This colloquy followed, begun by this observation by one attorney for Chang:

"MR. BRACCINI [attorney for Chang, as trustee]: I believe your Honor is correct. My understanding is that that issue has been resolved, at least with respect to counsel in the courtroom. Counsel can correct me, everybody present here is in agreement that a conservatorship should be sought, so I believe that issue may be resolved.

"I understand that counsel on the phone, who represents the Edgars, may think otherwise, but if I may acknowledge the 800 pound gorilla, part of the concern in seeking the conservatorship is perhaps due to alleged undue influence perpetrated by the Edgars, against Maureen R.

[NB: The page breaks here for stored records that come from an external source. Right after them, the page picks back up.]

KLaPdO3 (C2/m), neutral V_{O}; DFT-r2SCAN; change in net spin moment caused by a single vacancy 0.00 Bohr magnetons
The (110) surface of Ge (germanium) (6.1 Å film with H-terminated surfaces) was studied in AM05, where its E_vac − E_CBM equals 3.3 eV.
DFT results

LDA predicts that a (110)-oriented surface of V5Cr4 [I4/mmm] (12.3 Å slab) has a work function φ of 5.1 eV.
LDA gives a (100)-oriented surface of RbMgAgTe2 [I-4m2] (11.2 Å slab) a valence band maximum below the vacuum level of 4.1 eV.
PBEsol predicts that Ba2CaFeO6 [Fm-3m] has a lowest zone-center optical phonon frequency (negative if imaginary) of 106.3 cm⁻¹.
r²SCAN+rVV10 predicts that a sheet of MnSnS4 [P2/m] (3 layers) has a DOS within ~0.2 eV of E_F of 0.073 states/eV per atom, a spin polarization near the Fermi level of 35.91 % and a largest atomic spin magnetic moment of 3.278 μ_B.
LDA gives a (101)-oriented surface of Hf2Ni [I4/mcm] (10.0 Å slab) a DOS within ~0.2 eV of E_F of 1.079 states/eV per atom.
LDA gives NaBTiO4 [I-4] a calculated largest eigenvalue gap in the neighborhood of the Fermi level of 3.979 eV and a calculated E_LUMO − E_HOMO of 3.979 eV.
optB86b-vdW predicts that Hf2ZrIrAu2Al3 [Amm2] has a DOS within ~0.4 eV of E_F of 0.564 states/eV per atom.
PBEsol gives the point defect Bi_S in Ag2HgSnS2Te2 [C2] (1 out of 8) a substitutional energy of 1.2 eV.
r2SCAN gives a (010)-oriented surface of Cd2ZnSeTe2 [Cmc21] (7.6 Å slab) a calculated E_g of 1.9 eV.
LDA gives zinc orthotitanate [P4322] (remark: doubtful: it includes the strain energy of another functional's geometry) a formation enthalpy of -2.5 eV per atom. As measured, Zn2TiO4 (P4322) has a formation enthalpy of -1649.8 kJ/mol (tetragonal, 298 K).
HSE06 predicts that AgCuIn4 [Cccm] has a DOS within ~0.4 eV of E_F of 0.316 states/eV per atom.
r²SCAN+D3(BJ) predicts that the point defect Ba_Cs in CsTcCl6 [R-3m] (1 out of 4) (remark: doubtful: the average over energy may be far from the value at the Fermi level itself, and can even change the other way) has a DOS within ~0.4 eV of E_F of 0.875 states/eV per atom.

Calculated properties

* orthorhombic AlCrS$_3$ (space group Pnma): r2SCAN largest on-site spin moment (sphere-integrated) 2.78 μB, average spin splitting within 1 eV below the valence band maximum 0.013 eV, average spin splitting in the lowest 1 eV of unoccupied states 0.010 eV, energy by which the best altermagnetic configuration is favored over the best non-altermagnetic one 0.4 meV per magnetic atom
* α-NaAlH$_4$: r²SCAN shifted to the HSE06 gap static index of refraction (electronic only) 1.71, electronic part of the relative permittivity (ε$_{el}$) 2.94, RI at 589 nm 1.75, long-wavelength birefringence 0.015, optical birefringence at 589 nm 0.017, Abbe no. 28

formula & space group & system & theory & remark & result & expt. \\
\hline
antiperovskite Co$_{4}$N & - & - & PBE & - & energy of formation 0.1 eV/atom & - \\
Hf2SiGe & Pmmm & - & PBE & without LO-TO splitting & top optical phonon 305 cm-1 & - \\
Na2MgSe2 & Ibam & +1.2% uniaxial strain along [001] & PBEsol & - & mean electron mass 0.21 m_e & - \\
hexagonal-diamond Ge & P6$_{3}$/mmc, No. 194 & -1.6% isotropic strain within the (10$\bar{1}$0) plane & LDA & doubtful: the k-mesh, or the interpolation on it, may be too coarse; without LO-TO splitting & top optical phonon 302 cm-1 & unstrained Ge (4-layer polytype, P63/mmc): highest zone-centre phonon 299 cm⁻¹ (powder, Raman) \\
ZnCdW2O8 & P2 & -0.8% uniaxial strain along [100] & SevenNet-l3i5 (machine-learned potential) & - & energy relative to the unstrained cell 0.289 meV/atom; uniaxial stress, positive in tension -0.915 GPa & - \\
ordered Ge$_{0.5}$Si$_{0.5}$O$_{2}$ & P6$_{3}$, No. 173 & at 3 GPa & GW (G0W0@PBE) & - & computed smallest direct gap 7.581 eV & - \\
rock-salt LaAs & Fm-3m & +1.5% biaxial strain in the (001) plane & PBE & doubtful & density of states within about 0.2 eV of the Fermi level 0.083 states/eV per atom & - \\
Zr$_{2}$SnS$_{6}$ & - & two-dimensional crystal & PBE & - & mean electron mass 0.38 m_e & - \\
Calculated properties

When trigonal NbSi3C2Ge2 (P3m1) (at a pressure of 4 GPa) is calculated with DFT-PBE, the unit-cell edge length a is 3.077 Å, the c is 13.79 Å, the calculated density is 5.086 g/cm³, the avg. NN distance rNN is 2.113 Å and the mean Nb-site bond distance (CN = 10) is 2.910 Å.

We ran PET-MAD-S 1.6 (machine-learned potential) on hexagonal TaNbN2 (P-6) and found that its Voigt–Reuss–Hill shear modulus is 167.1 GPa, its VRH-averaged elastic modulus E is 414.2 GPa, its C11 is 466.9 GPa, its C12 is 205.8 GPa, its C13 is 115.0 GPa and its C33 is 583.7 GPa.

We ran DFT (LDA) on tetragonal GeSi4C5 (I-4) (-1% uniaxial strain parallel to [110]) and found that its calculated Eg (direct) is 1.959 eV.

When cubic ReZn (Pm-3m) (keeping the MnZn lattice) is calculated with DFT-PBEsol (remark: doubtful), the Voigt–Reuss–Hill shear modulus is 99.00 GPa, the VRH-averaged elastic modulus E is 270.6 GPa and the VRH Poisson's ratio is 0.367.

We ran DFT-PBE on tetragonal SrPbTi2O6 (P4/mmm) (-3% uniaxial strain parallel to [001]) and found that its unit-cell edge length a is 3.985 Å, its c is 7.673 Å, its calculated density is 6.630 g/cm³, its avg. NN distance rNN is 2.116 Å, its minimum first-shell distance around Pb is 2.792 Å and its longest Pb bond length in the first coordination shell is 2.818 Å.

We ran hybrid DFT (HSE06) on a 2D form of CoNiBr4 (strained +2.25% along both in-plane axes) and found that its CBM depth below vacuum is 4.67 eV.

We ran PET-OMAD-S (machine-learned potential) on γ-TiCu (P4/nmm) (at a pressure of 2 GPa) and found that its min. optical phonon freq. at Γ (imag. as negative) is 180.8 cm⁻¹.

Measurements on CdZnSe2 (alloy, F-43m) find a band gap of 2.1 eV (experimental value quoted from Adachi's 2009 compilation). We ran DFT-PBE on trigonal CdZnSe2 (P3m1) and found that its calculated E_gap is 0.62 eV.

We ran DFT (r2SCAN) on monoclinic FeCoB2 (P2_1/m) (+2.4% (010) biaxial strain) (remark: doubtful: the average over energy may be far from the value at the Fermi level itself, and can even change the other way) and found that its density of states within about 0.2 eV of the Fermi energy is 0.363 states/eV per atom.

We ran DFT-PBEsol on rhombohedral NaLiNb2O6 (R3) and found that its hole effective mass mh* harmonically averaged over directions is 2.877 m0.

When alpha-Ti (P6_3/mmc) (+1.5% uniaxial strain parallel to [1-100]) is calculated with DFT (r2SCAN) (remark: without LO-TO splitting), the ω_max(Γ) is 170 cm⁻¹.

We ran DFT (LDA) on zinc blende ZnS (F-43m) (+1% biaxial strain in the (001) plane) and found that its total energy per atom referenced to zero strain is 1.015 meV atom⁻¹ and its ⟨σ∥⟩ (tension positive) is 0.973 GPa.

When trigonal Ge3Si2C (P3m1) ((0001) plane strained biaxially by -1.5%, remaining dimensions unchanged) is calculated with DFT-PBE, the density of states within about 0.2 eV of the Fermi energy is 0.094 states/eV per atom.

When orthorhombic Ga2OTeI2 (Pmm2) (keeping the Cr2OTeI2 lattice) is calculated with LDA+U, the calculated E_gap is 0.00 eV.

We ran DFT-PBE on trigonal MgCd2ZnO4 (P3m1) ((10-10) plane strained biaxially by +2.4%, remaining dimensions unchanged) and found that its total energy per atom referenced to zero strain is 11.74 meV atom⁻¹ and its ⟨σ∥⟩ (tension positive) is 5.065 GPa.

When orthorhombic CrFePt2Ni4 (Pmmm) is calculated with DFT (LDA), the calculated density is 13.12 g/cm³, the avg. NN distance rNN is 2.530 Å, the unit-cell edge length a is 3.574 Å, the lattice constant b is 3.602 Å, the c is 7.205 Å and the mean Cr-site bond distance (CN = 12) is 2.535 Å.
DFT results

Q: What does r2SCAN give for Ba2Rh3IrSb4 (space group P-4m2, No. 115)?
A: The electrons per atom (filled shells, Sb 5s) is 1.6, the band centre from the Fermi level (filled shells, Sb 5s) is -9.92 eV, the electrons per atom (filled shells, Sb 5p) is 3.5 and the band centre from the Fermi level (filled shells, Sb 5p) is -3.60 eV.

Task: estimate the r2SCAN result for FrRb2Au3 (space group P4/mmm).
Answer: hole mass (in the ab plane) 0.23 m_e and hole mass (along c) 0.22 m_e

"MR. ELWORTHY [attorney for Houghtelling and Babcock]: I remind the court that the motivation for our clients bringing this petition in the first place was to make sure that there was sufficient funds to take Maureen R. Sturgeon through her remaining lifetime, and we are concerned for several things."

Elworthy then went on for pages describing his clients' position, including that "there have been misrepresentations to the guardian ad litem, Ms. Lassahn" and "misrepresentations made to us as well about Maureen." This included the observation that perhaps the Edgars were not properly caring for Maureen and/or were misusing her funds. Elworthy then spent several pages describing discussions with attorney Zatman, and promises Zatman had made about providing an accounting. Following all that, Elworthy summed up:

"Now, here is the problem. The material consideration for our clients in this matter was to assure the well-being of this woman, who is their cousin, and one of the last relatives they have, the promise they made to their dying uncle Bob. So, the situation comes down to this.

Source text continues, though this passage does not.